A disturbing spree of kidnappings has struck women in the Alawite Muslim minority community in Syria since the fall of dictator Bashar Assad, reports revealed this week, including at least 33 known cases of brazen abductions in broad daylight.
The Alawites are a branch of Shia Islam that comprises about ten percent of the Syrian population, but they were dramatically over-represented in the fallen government of Assad, who was himself an Alawite. A little under 75 percent of Syrians are Sunni Muslims from various ethnic backgrounds.
Many Syrians resented the Alawites for enjoying preferential treatment under the brutal Assad dynasty, which began with Bashar’s father Hafez seizing power in a 1970 coup and ended when a coalition of Islamist rebel groups drove Bashar Assad into exile in December 2024.
Alawite fears that they might face persecution and vengeful violence came true in March 2025, when Alawites were assaulted and killed by jihadi groups that supported the junta in Damascus.
Interim President Ahmed al-Sharaa, a former member of al-Qaeda and the Islamic State, claimed Assad sympathizers sparked the violence by attacking government forces in Latakia, the province where most of Syria’s Alawites live.
Sharaa, eager to convince Western governments he could provide a stable government and protect Syria’s many religious and ethnic groups from factional violence, denounced the wanton massacre of Alawites and had several of the perpetrators arrested. Much of the damage was already done, as terrified Alawites spoke of entire families slaughtered in their homes. Many of the surviving Alawites fled across the border into Lebanon, while jihadi groups threatened similar violence against other targets, including Christians and Druze.

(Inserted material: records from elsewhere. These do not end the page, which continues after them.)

First-principles data

[DFT-HSE06] 4H-SiC [P63mc], P on Si's site next to a vacancy of Si, 4H polytype, charge -1, spin 1, on the hexagonal site of Si and the quasi-cubic site of Si, about Cs symmetry, nucleus: C with 3 Si at 1.82 to 1.83 Å, with the most spin, mean of 2 alike: carbon-13 contact hyperfine coupling = 61.4 MHz, b(¹³C) (where A∥ = a + 2b) = 24.9 MHz, Voronoi spin population of the atom = 0.573 electrons, s-orbital spin population in the atom's PAW sphere = 0.027 electrons, integrated p spin density inside the atomic PAW sphere = 0.286 electrons
[r2SCAN-D4//ωB97X-D3(BJ)] the gas-phase dissociative electron attachment e⁻ + SbH2(tBu) → SbH2 + tBu⁻ (remark: not checked against measurements): thermochemical onset at 0 K = 2.00 eV
[HSE06 on r2SCAN+rVV10 geometries] planar-constrained hexagonal h-GaN with 4.17% of the cations replaced by Ca and 2.08% by Nb, fully relaxed, single Ga45Ca2NbN48 SQS (remark: not checked against measurements): energy relative to the wurtzite-type (B4) structure = 427.4 meV per formula unit
[HSE06 (relaxed in HSE06) + transition-state theory with r2SCAN prefactors] V_O defect in amorphous Ga-Zn oxide, Ga/Zn = 2/1, independent structural model 6 with 168 atoms (remark: a learned potential made the glass; not checked against measurements): log10 D (cm²/s) at 100 °C, q = +2 = -16.9, log10 D (cm²/s) at 200 °C, q = +2 = -13.7, log10 D (cm²/s) at 300 °C, q = +2 = -11.6, log10 D (cm²/s) at 400 °C, q = +2 = -10.1
[DFT-r2SCAN] AlN [P6_3mc, #186], WZ phase, relaxed [2-1-10] tensile test, constant P = −2 GPa, σ and ε referenced to the hydrostatic state: [0001] lateral strain at a longitudinal tensile strain of 1% = -0.2 %, [0001] lateral strain at a longitudinal tensile strain of 2.5% = -0.5 %, [0001] lateral strain at a longitudinal tensile strain of 5% = -1.0 %, [0001] lateral strain at a longitudinal tensile strain of 7.5% = -1.6 %, [0001] lateral strain at a longitudinal tensile strain of 10% = -2.3 %, [0001] lateral strain at a longitudinal tensile strain of 12.5% = -3.1 %
[r2SCAN on r2SCAN+rVV10 geometries] fluorinated wurtzite ZnO(10-10), with 11.9 F per nm², surface Zn atom (bonded to 2 O and 2 F; 1.2 Å below the surface's top heavy atom; one of 4 alike) (remark: the surface is metastable, as it has a lower form): atoms-in-molecules (AIM) charge on Zn in the ground state = 1.39 e, Bader charge of Zn with the core hole (hole charge included) = 1.99 e
[transition-state theory on PBEsol with r2SCAN+rVV10's prefactor] single copper adatom on the fluorine-terminated (111) surface of silicon (one fluorine atom per top-layer atom) (remark: the same calculation in r2SCAN+rVV10 missed its lab check on barriers; the adatom is metastable, as it's lower once it enters or rearranges the surface; an idealized termination; only a scale, as the barrier is under 3 kT): adatom hop rate per path along the easy diffusion direction at 25 °C = 1e+12 s⁻¹, adatom hop rate per path along the easy diffusion direction at 100 °C = 1.2e+12 s⁻¹, adatom hop rate per path along the easy diffusion direction at 250 °C = 1.4e+12 s⁻¹, adatom hop rate per path along the easy diffusion direction at 400 °C = 1.5e+12 s⁻¹
[DFT-r2SCAN] amorphous InGaZnO_x (In/Ga/Zn molar ratio 1/1/2), In atom (neighbours O at 2.03, 2.05 and 2.05 Å; H at 1.81 Å; nearest metal Zn at 3.10 Å; 1.81 Å from the defect) at an O vacancy holding one H (charge +1; as H on metal; the missing O was bonded to 1 In, 1 Ga and 2 Zn; nearest metals In at 2.0 Å, Zn at 2.3 Å, Zn at 2.4 Å, Ga at 2.7 Å and Zn at 3.5 Å) (remark: such values missed their lab check, which had only other elements; a learned potential made the glass; includes a lasting rearrangement of the glass): quadrupole coupling constant C_Q of ¹¹⁵In = 121 MHz, asymmetry parameter η of the electric field gradient tensor = 0.86
[r2SCAN with semicore states] amorphous InGaZnO_x (In/Ga/Zn molar ratio 10/1/1), O atom (bonded to 4 In at 2.13 to 2.38 Å), defect-free quenched configuration #2 (remark: such values missed their lab check; a learned potential made the glass): ¹⁷O C_Q = -2.60 MHz
[transition-state theory on PBE0-D3(BJ)] the gas-phase reaction ZnH(NEtMe) → ZnH(NHMe) + C2H4 (remark: not checked against measurements): log10 of the first-order rate coefficient at the high-pressure limit, in s⁻¹, at 200 °C = -15.8, log10 of the first-order rate coefficient at the high-pressure limit, in s⁻¹, at 300 °C = -10.6, log10 of the first-order rate coefficient at the high-pressure limit, in s⁻¹, at 400 °C = -7.0
[harmonic transition-state theory on r2SCAN+rVV10//rev-vdW-DF2] the reaction CH2NH2* → CHNH2* + H* on Si-terminated Mo3Si(110) (remark: the same calculation in rev-vdW-DF2 missed its lab check on barriers): lg(k_fwd/s⁻¹) at 200 °C = 3.3, lg(k_fwd/s⁻¹) at 300 °C = 4.9, lg(k_fwd/s⁻¹) at 400 °C = 6.1, log₁₀(k_−1/s⁻¹), reverse step, per site with θ = 1 for each reacting adsorbate, T = 300 °C = 9.2
[ωB97M-V/SMD//B3LYP-D4] the aqueous cleavage of the Si-Ge bond of SiH2(OH)-Ge(SiH3)3 (a cluster model of SiGe) by OH⁻, 3 further explicit waters, etchant at 1 mol/L, direct path with no adduct (remark: this method missed its lab check): electronic energy ΔE of the prereaction complex referenced to the free reactants = -81.9 kJ/mol, electronic energy of the first transition state relative to the separated reactants (Si-O forms, Si-Ge breaks and H transfer) = -24.3 kJ/mol, electronic energy of the intermediate (bond cleaved, new group on the center) relative to the separated reactants = -137.1 kJ/mol, second-step (H transfer) transition-state electronic energy relative to the reactants at infinite separation = -85.5 kJ/mol, electronic energy of the exit-channel complex relative to the separated-reactant asymptote = -148.7 kJ/mol
[DLPNO-CCSD(T)/CBS//B3LYP-D4 plus ωB97M-V/SMD solvation] H3O⁺-mediated Si–N hydrolysis in the SiN_x cluster model Si(NHSiH3)2(NH2)-NH2 in aqueous acid, microsolvated by 3 extra waters, 1 mol/L etchant, associative route (remark: this method missed its lab check; in ωB97M-V/SMD it lies below a neighboring minimum, so is no barrier from that side): ΔG‡(TS2, H transfer) measured from the separated reactants at 25 °C = 3.6 kJ/mol
[DFT-HSE06] zinc-blende Si0.5Ge0.5, vacancy–F complex (V_{Ge}–F_{i}), an ordered alloy, charge -1, spin 1, about Cs symmetry, nucleus: F with 1 Si at 1.63 Å, part of the defect, 2.84 Å from the atom with the most spin (remark: rough, as it's sensitive to the k-mesh; in a test radical the isotropic part was over 25% off the all-electron value): a_iso(¹⁹F) = -4.13 MHz, ¹⁹F dipolar hyperfine coupling T (A∥ = A_iso + 2T) = -5.83 MHz
[scalar-relativistic LDA] two-atom system of uncharged K and Tl in free space, lowest electronic state found, relative to the separated-atom limit (remark: not checked against measurements): interaction energy at a separation of 0.7 Å = 712.0 eV, interaction energy at a separation of 0.8 Å = 429.8 eV, interaction energy at a separation of 0.9 Å = 269.8 eV
[HISS] sapphire (Al2O3), interstitial Co (Co_{i}), μ_tot(q = 0) = 1 μB, μ_tot(q = -1) = 0 μB (remark: one charge is never the lowest (negative U); this method missed its lab check): (0/−1) defect level above the top of the valence band = 8.19 eV, (0/−1) defect level below the bottom of the conduction band = 1.26 eV
[PBEsol on HSE06 geometries] SiO2 on Si(001) under 1.5% biaxial tension, model's 10 Si atoms bonded to two O and two Si in the Si in a stack (remark: atoms' shifts narrowly missed their lab check; one small model of the interface; the frozen core made Si's shifts 12% too large in test molecules): mean initial-state Si 2p binding energy shift relative to the average in the Si interior = 0.95 eV, lower end of the range of initial-state Si 2p binding energy shifts from the average line inside the Si = 0.60 eV, maximum initial-state Si 2p core-level shift relative to the mean line inside the Si = 1.23 eV
[LAK on r2SCAN geometries] amorphous InGaZnO4 (cooled at 270 K/ps), O atom (bonded to 1 In and 2 Ga; 3.90 Å from the defect) at an O vacancy holding one H (charge -1; as H on metal; the missing O was bonded to 1 In and 3 Zn; nearest metals In at 1.6 Å, In at 1.8 Å, Zn at 2.0 Å, Zn at 3.6 Å and In at 3.9 Å) (remark: such values missed their lab check; a learned potential made the glass; metals trap two of the electrons, and in HSE06 such forms are almost never as stable as charge +1; includes a lasting rearrangement of the glass): ¹⁷O C_Q = 5.15 MHz
[DFT-r2SCAN] β-Si3N4, Cr diffusing interstitially, path: the lowest for long-range travel along one line, charge +1 (remark: the supercell may bias an open shell's anisotropy; not checked against measurements): ΔP_min, lowest principal value of the transition-state elastic dipole tensor less the orientational average of the ground-state one (P > 0 for expansion) = -0.7 eV, intermediate principal value of the saddle-point elastic dipole tensor relative to the orientation-averaged ground state (positive = expansive) = 0.5 eV, ΔP_max, largest principal elastic dipole of the transition state after subtracting the orientation-averaged ground-state dipole (positive for dilatation of the crystal) = 0.5 eV
[PBEsol on r2SCAN+rVV10 geometries] substrate-free ZrO2 film with a thickness of 8 cation layers, cut parallel to the (101) plane of the polar Pca21 crystal, c as the polar axis, negative surface decorated with H⁺ and positive surface with OH⁻, 1 of each per 1×2 cell of area 74 Å² (remark: not checked against measurements; sensitive to the arrangement of H): E_vac(P+ face) − E_vac(P− face) = -0.77 eV
[DFT-r2SCAN] S on W sites at the (211) twin boundary in C11b WSi2, 0.85 nm² per solute atom (remark: not checked against measurements; the solute relaxes over 1 Å off that site): lowest segregation energy, referenced to a substitutional site in bulk WSi2 (negative values favour segregation) = -2.35 eV
[HSE06+rVV10 on r2SCAN+rVV10 geometries] single antimony atom on free-standing graphene with a V6 hexavacancy (one ring) (remark: not checked against measurements; the saddle is unconfirmed; leaving the opening costs more; this method shows no barrier at that structure): cross-layer diffusion barrier starting at the landing site = -0.01 eV
[RPBE//rev-vdW-DF2] surface reaction CH2F2_ads → CHF2_ads + H_ads on single-crystal Ir(211) (remark: the reactant is unbound in this method, so this means little): activation energy from the adsorbed reactant = 0.46 eV
[DD-RSH-CAM] ordered Ga0.125Al0.875N [Cm, #8], Fe atom occupying an Al lattice site (Fe_{Al}), ordered-alloy cell, site 2a, N coordination number 4, mean interatomic distance to these N atoms 1.90 Å (remark: this method missed its lab check on levels): ZPL energy for hole capture by the -1 charge state = 4.08 eV, Franck–Condon shift for hole capture at charge -1 = 0.79 eV, ⟨ħω⟩ (h⁺ capture, initial q = -1) = 85 meV, lower bound on the HR factor for hole capture at charge -1 = 9.3, classical NMP hole-capture barrier (initial charge state -1) = 3.42 eV, PL peak position for radiative hole capture by the -1 charge state = 3.29 eV
[HSE06-D3//r2SCAN+rVV10] SiPh(OMe)3 adsorbed on dried amorphous SiO2, with strained, exposed Si and 1.4 free OH per nm², coverage 0.69 per nm², reacted: split into SiC8H11O2 (on O) and CH3O (on Si), 1 Si-O bond opened (remark: the same calculation in r2SCAN+rVV10 missed its lab check; one small patch, and a learned potential made the glass; the surface is metastable, as it has a lower form; other products may be lower): reactive chemisorption energy, gas-phase reference (negative = exothermic) = -2.34 eV
[HSE06 on r2SCAN geometries] amorphous In-Zn mixed oxide with a molar In-to-Zn ratio of 1:1, O atom (neighbours Zn at 1.93 Å (which has 3 O), Zn at 1.97 Å (4 O), Zn at 1.97 Å (4 O), In at 2.30 Å (6 O); 3.16 Å from the defect) at an O vacancy (charge +1; the missing O was bonded to 2 In and 3 Zn; nearest metals Zn at 1.9 Å, In at 2.2 Å, Zn at 2.4 Å, Zn at 2.6 Å and In at 2.6 Å) (remark: not checked against measurements; a learned potential made the glass; it may ionize in a larger cell; this form is never the stable one in HSE06): A_iso(¹⁷O) = -33.8 MHz, principal ¹⁷O HFCC (smallest in magnitude) = -25.1 MHz, intermediate-magnitude principal value of the ¹⁷O hyperfine tensor = -25.3 MHz, principal ¹⁷O hyperfine coupling constant of largest magnitude = -51.0 MHz
[r2SCAN+rVV10] wz-GaN with a cation-site Nd concentration of 25%, fully relaxed, single Ga36Nd12N48 SQS: theoretical density = 6.469 g cm⁻³, effective polar phonon frequency perpendicular to the c axis = 461 cm-1, effective polar phonon frequency along c = 412 cm-1
[rev-vdW-DF2] RhCl(PF3)2* dissociation into RhCl(PF3)* and PF3* on Si-precovered Rh(111) (10.2 Si/nm²), slab cell with a surface area of 1.57 nm² (remark: this method missed its lab check on clean surfaces' barriers; an adsorbed state may be short-lived; it may split as it lands; the surface itself rearranges; only an estimate, as no saddle converged): activation energy from the adsorbed reactant = 0.53 eV
[ωB97M-V//PBE0-D3(BJ)] gas-phase reaction Mg(OEt)2 → Mg(OH)(OEt) + C2H4 (remark: not checked against measurements): H_TS − H_reactants at 298 K, single step = 257.5 kJ/mol, activation Gibbs energy ΔG‡ at 298 K and 1 bar for a single step = 257 kJ/mol, activation Gibbs energy ΔG‡ at 500 K and 1 bar for a single step = 256 kJ/mol, activation Gibbs energy ΔG‡ at 700 K and 1 bar for a single step = 254 kJ/mol
[PBEsol on rescaled r2SCAN geometries] MoP [P-6m2], free-standing 0.59 nm diameter [0001] nanowire, 6 atoms per repeat, as Mo3P3, 300 K, current along the wire (remark: not checked against measurements; very sensitive to the Fermi level): ballistic conductance G_b with E_F shifted by -0.2 eV = 1.00 G₀, ballistic conductance G_b with E_F shifted by -0.1 eV = 1.00 G₀, ballistic conductance G_b with E_F shifted by +0.1 eV = 2.06 G₀, ballistic conductance G_b with E_F shifted by +0.2 eV = 2.19 G₀
[r2SCAN-D4//rev-vdW-DF2] solid C8H24GeN4O4 (SMILES CN(C)[O][Ge]([O]N(C)C)([O]N(C)C)[O]N(C)C), molecular crystal, SG P-1, 2 f.u./primitive cell (remark: the same calculation in rev-vdW-DF2 missed its lab check on differences between like compounds): electronic sublimation energy (no vibrational corrections) = 103.2 kJ/mol, Δ_subH at 298 K (approximated by static Δ_subE − 2RT) = 98.2 kJ/mol, D4 contribution to ΔE_sub (static) = 61.3 kJ/mol
[RPBE] a regular Hf-O bond near the interface of amorphous HfO2 on amorphous In3GaZn2O8, 1.7 Å into the amorphous HfO2 from interface 2, total charge 0, reaction: Hf-O + H2 → Hf-H + H-O (remark: one path at one site in one model; not checked against measurements): forward activation energy = 1.04 eV, reverse reaction barrier = 0.46 eV, reaction energy, ΔE = 0.58 eV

There have been more outbreaks of sectarian violence, although none quite as bad as the March massacre of Alawites, and outside observers fear Sharaa’s government is unable to control some of the jihadi militias that helped overthrow Assad. A horrific gun and suicide bomb attack on a Greek Orthodox church in Damascus last Sunday, blamed on ISIS by the Sharaa government, summoned the specter of ethnic and religious cleansing again.
The mysterious abductions of Alawite women have not received much international media coverage until now, although human rights groups began sounding alarms as far back as April. Victims interviewed in the early stages of the kidnapping spree reported being beaten and tormented by the captors because they were Alawites. Some of the victims were taken to central hideouts where many women were held prisoner at once, handcuffed and chained to chairs.
Syrian human rights advocate Yamen Hussein told Reuters on Friday that the kidnapping spree ramped up after the March attacks and Alawite women are now being abducted in broad daylight almost every day.
Hussein said that only Alawite women have been known to be targeted by the kidnappers, and the identity of the perpetrators remains unknown. There appears to have been little police action against the kidnappers so far.
The stories of kidnap victims related by Reuters were horrifying. Some of the women were allowed to speak with their families to plead for ransom. Few of them have been seen alive again, even after thousands of dollars in ransom money was paid. The kidnappers threatened families into silence by promising further violence if they spoke to government officials or foreign reporters.
“Don’t wait for her. She’s not coming back,” one kidnapper coldly informed the family of 29-year-old Abeer Suleiman after her abduction in May. Suleiman’s family paid $15,000 in ransom to the kidnapper through a mysterious “intermediary,” but she was never seen again.
Impoverished families like Suleiman’s frantically borrowed money from friends and made money transfers through Turkish banks to recover missing wives and daughters, only for the kidnappers to break off communications and disappear after the final transfer was made. Several of the victims mentioned being taken out of Syria in their phone calls to family members.
Most of the abductions have been brute-force attacks in broad daylight, although a few surviving victims report being drugged and spirited off to locations unknown. Some of the victims were teenage girls grabbed on their way to school. Others were women performing simple household errands or using public transportation when they were taken.
Some suspect the missing victims are being sold into slavery, much as the Islamic State did with women kidnapped from Syria’s even smaller Yazidi minority. The perpetrators could be active or former members of the Islamic State, which is trying to make a comeback in Syria and desperately needs funding.
Syrian officials have been cool toward complaints about the kidnapping epidemic, suggesting the Alawites are lying about the abductions to gain sympathy for themselves or to embarrass the post-Assad government, or perhaps that families are concocting lurid kidnapping stories to conceal their embarrassment about runaway wives and daughters.
“Women are either forced into marrying someone they won’t want to marry so they run away, or sometimes they want to draw attention by disappearing,” said Ahmed Mohammed Khair, a media officer for the governor of Tartous province.
The Syria Justice and Accountability Center (SJAC), a human rights organization based in Washington, D.C., demanded action from the Syrian government in May. SJAC said the persecution of Alawites continued after the March massacre despite promises from Damascus, including mob-style executions and the abduction of Alawite women.
“The government must follow through on its responsibilities to citizens to appropriately investigate all violations — including the apparent targeting of Alawites in Homs city — hold perpetrators accountable, and ensure that such killings are not allowed to continue unchecked,” the SJAC said.